Mi Fu (1051-1108), Sung Dynasty (960-1279)
Handscroll, ink on silk, 27.8 x 270.8 cm 
Mi Fu, a native of Hsiang-yang in Hupeh province who went by the style name Yüan-chang and was known as Mi Nan-kung, was an official but also a famous poet, painter, calligrapher, and collector in the Northern Sung period. Along with Ts'ai Hsiang, Su Shih, and Huang T'ing-chien, he was known as one of the Four Sung Masters of calligraphy.
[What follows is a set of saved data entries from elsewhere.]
Relaxed structures: TaRh3

In TaRh3, one Ta atom in 8 was replaced by V or Zr. All runs used one cell of 32 atoms, in which the atoms and the lattice relaxed.

V substituting for Ta in TaRh3 (Pm-3m), 1 in 8, relaxed in r2SCAN (VASP):
{"group": "Pm-3m", "cell": {"a": 7.718}, "sites": [["Rh", "12i", 0, 0.2472, 0.2472], ["Rh", "12j", 0.2495, 0.2495, 0.5], ["Ta", "1b", 0.5, 0.5, 0.5], ["Ta", "3c", 0, 0.5, 0.5], ["Ta", "3d", 0, 0, 0.5], ["V", "1a", 0, 0, 0]]}

V substituting for Ta in TaRh3 (Pm-3m), 1 in 8, relaxed in PBEsol (Quantum ESPRESSO):
{"group": "Pm-3m", "cell": {"a": 7.673}, "sites": [["Rh", "12i", 0, 0.2472, 0.2472], ["Rh", "12j", 0.2495, 0.2495, 0.5], ["Ta", "1b", 0.5, 0.5, 0.5], ["Ta", "3c", 0, 0.5, 0.5], ["Ta", "3d", 0, 0, 0.5], ["V", "1a", 0, 0, 0]]}

Zr substituting for Ta in TaRh3 (Pm-3m), 1 in 8, relaxed in r2SCAN (VASP):
{"group": "Pm-3m", "cell": {"a": 7.755}, "sites": [["Rh", "12i", 0, 0.2533, 0.2533], ["Rh", "12j", 0.2507, 0.2507, 0.5], ["Ta", "1b", 0.5, 0.5, 0.5], ["Ta", "3c", 0, 0.5, 0.5], ["Ta", "3d", 0, 0, 0.5], ["Zr", "1a", 0, 0, 0]]}

Zr substituting for Ta in TaRh3 (Pm-3m), 1 in 8, relaxed in PBEsol (Quantum ESPRESSO):
{"group": "Pm-3m", "cell": {"a": 7.708}, "sites": [["Rh", "12i", 0, 0.253, 0.253], ["Rh", "12j", 0.2507, 0.2507, 0.5], ["Ta", "1b", 0.5, 0.5, 0.5], ["Ta", "3c", 0, 0.5, 0.5], ["Ta", "3d", 0, 0, 0.5], ["Zr", "1a", 0, 0, 0]]}
Relaxed surfaces of AgSbSe (P21/c)

Miller indices refer to the conventional cell with roughly a = 8.2 Å, b = 4.3 Å, c = 8.6 Å, beta = 92.1°. A slab's termination, or an adsorbate's site, needn't be the most stable one. Unless it was free, the lattice is the bulk crystal's, which may come from another functional.

A (001) slab (8 Ag, 8 Sb and 8 Se atoms), relaxed in r2SCAN:
24
Lattice="4.3242 0 0 0 8.2309 0 0 0 30.2731" pbc="T T F"
Sb 3.537 4.37 7.319
Se 4.31 1.885 7.528
Ag 2.408 0.603 8.521
Sb 1.341 4.475 9.246
Se 1.515 6.985 10
Ag 0.373 1.636 10.28
Ag 3.624 7.273 11.603
Sb 3.186 4.157 11.944
Se 2.48 1.602 12.049
Sb 1.021 4.316 13.869
Se 0.419 6.874 14
Ag 1.568 1.234 14.518
Ag 2.756 6.997 15.755
Se 3.905 1.357 16.273
Sb 3.303 3.915 16.404
Se 1.844 6.629 18.224
Sb 1.138 4.074 18.329
Ag 0.701 0.958 18.67
Ag 3.951 6.595 19.993
Se 2.809 1.246 20.273
Sb 2.984 3.756 21.027
Ag 1.916 7.628 21.752
Se 0.015 6.346 22.745
Sb 0.787 3.861 22.954

A (100) slab (8 Ag, 8 Sb and 8 Se atoms), relaxed in r2SCAN:
24
Lattice="4.3242 0 0 0 8.6006 0 0 0 28.4885" pbc="T T F"
Se 2.498 2.495 7.319
Se 3.989 6.795 7.319
Ag 1.254 0.228 7.397
Ag 0.908 4.529 7.397
Sb 3.155 2.803 9.853
Sb 3.331 7.104 9.853
Sb 0.996 0.951 10.295
Sb 1.166 5.251 10.295
Se 0.332 1.228 12.831
Se 1.83 5.529 12.831
Ag 3.623 3.623 13.032
Ag 2.863 7.923 13.032
Ag 1.461 0.678 15.456
Ag 0.701 4.978 15.456
Se 2.495 3.072 15.658
Se 3.992 7.372 15.658
Sb 3.158 3.35 18.194
Sb 3.328 7.65 18.194
Sb 0.993 1.497 18.635
Sb 1.169 5.797 18.635
Ag 3.417 4.072 21.092
Ag 3.07 8.372 21.092
Se 0.336 1.806 21.17
Se 1.827 6.106 21.17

This handscroll of prized Szechwan silk was made in 1044 under the reign of Emperor Jen-tsung. Mi Fu used it to calligraph characters that were strongly influenced by those of Wang Hsien-chih, son of the “Sage Calligrapher” Wang Hsi-chih, and that have an untrammeled and expansive feeling. The top and bottom grid lines were woven into the scroll with the vertical ones drawn in ink, indicating that this type of silk was especially made for calligraphy. The owner of this scroll of silk had asked renowned calligraphers to write on it, but they only made records at the end. He then encountered Mi Fu, who consented to write a long piece of calligraphy. The date that he included at the end of the scroll corresponds to the year 1088. Among the works of the Four Sung Masters, the brushwork and speed in Mi's characters are the most lively and varied. Although done here within fine lines of black ink, Mi's running script flies with spirit and energy that is unrestrained by these "guidelines". In fact, the unique quality of Mi Fu's calligraphy lies in the great variety, which derives from his excellence in making use of every potential with the brush. The strokes--regardless of whether the brush tip is concealed or exposed, or whether they are plump or thin--all express the beauty of the art of writing. Indeed, this scroll imparts a sense of dashing and outstanding power, as if it were calligraphed with a joyful mood. This feeling derives from the strokes and forms of the characters dancing lightly and flying about the space in a vivid and free style. Mi Fu himself once wrote that calligraphing small characters is just like doing large ones, comparing it to a lion that tackles an elephant and uses all its might. This scroll is done in small characters and, when looking carefully at each--from applying to lifting the brush as well as from the first line to the end--many variations appear to the strokes and dots, and more characters appear slanted than straight. Sung dynasty artists had a major influence on later developments in calligraphy with their running script (which was noted for its personal and exuberant manner) of which this scroll is an excellent example.